Getting results starts with a very clear understanding of the objective. Then a credible plan has to be formed to achieve the results. A plan can lose credibility if it doesn’t contain all of the steps necessary to achieve the goal; if the tasks are not logically sequenced; or if there is insufficient time to get the job done. It is essential that you understand and respect the critical path of the logically sequenced tasks. If you allow yourself to be distracted with busy work and take your eye off of the critical path you might, indeed, be busy. However, you are unlikely to accomplish the objective. Sometimes you just have to say “no” to time robbers.
There is no argument that some days and some projects don’t allow for anything other than busy. This article is not about those special circumstances, but rather the common cause habit of simply biting off more than you can chew.
The habit carries over to personal life, too. Kids have little, or no, unstructured play time. Adults rush from place to place and from activity to activity. At the end, they touch many things but truly immerse themselves in very few.
Multitasking
I’m not sure I’ve ever met anybody that can truly multitask. No, I don’t run in circles of untalented people and am, thereby, cheated out of observing the multitasking phenomenon. There are just very few people that can do many things simultaneously with no loss of efficiency. In my experience, when someone tells me they are multitasking it means they are doing more than one item at a time, neither of which gets their full attention or is accomplished efficiently. Regardless, this subset of “busy” is a source of pride for the supposed multitasker often while they disappoint me right in front of my eyes.

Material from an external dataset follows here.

Computed values

r2SCAN+D4 run on stibnite Sb2S3 (Pnma) finished: average volume per atom = 24.9 Å^3/atom; vs measured: volume = 24.38 Å³/atom (293 K, diffraction)
r2SCAN run on rock-salt AgF (Fm-3m) finished: average volume per atom = 14.9 Å^3/atom; vs measured: volume = 14.89 Å³/atom (diffraction)
r2SCAN run on orthorhombic Ir2Ti2HfB2 (Cmmm) finished: average volume per atom = 12.9 Å^3/atom
PBEsol run on orthorhombic Pt2ReLa7 (Cmc21) finished: average volume per atom = 28.6 Å^3/atom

It is akin to trying to explain something to someone and the look on their face tells you they can’t wait for their turn to talk and aren’t really listening to you. You know they can’t be listening and truly using their cognitive abilities to consider your explanation when they are so busy prepping their rebuttal when there is a break in the conversation. It’s conversational multitasking.
The point is that you are not actually doing two things at the same time, but rather switching back and forth between them. Try writing a detailed email while talking on the phone to a person, and on a subject, that requires your engagement. Impatience will drive you to try, but ask the person you are talking to if they feel like they have your full attention and I’d wager the answer is no. You might be able to kick-the-can down the road on both activities, but you never really get “in the zone” on either of them. It’s a special aspect of the desire to be busy. So, we kid ourselves into believing we can do it.
Instead of glorifying the busy feeling of multitasking, we’re better off if we focus on efficiently accomplishing one task at at time. Again, it’s about accomplishment over activity. It’s also about accuracy and the quality of your work, which will improve if the task has your full attention. Question: How many people have you run into in a mall or on a sidewalk because they were too busy texting to actually pay attention to where they were walking? They were busy and they were multitasking.
The bottom line is your “busy-ness” is of no value. Your being paid for outcomes, results or accomplishment. Forget busy. Get effective.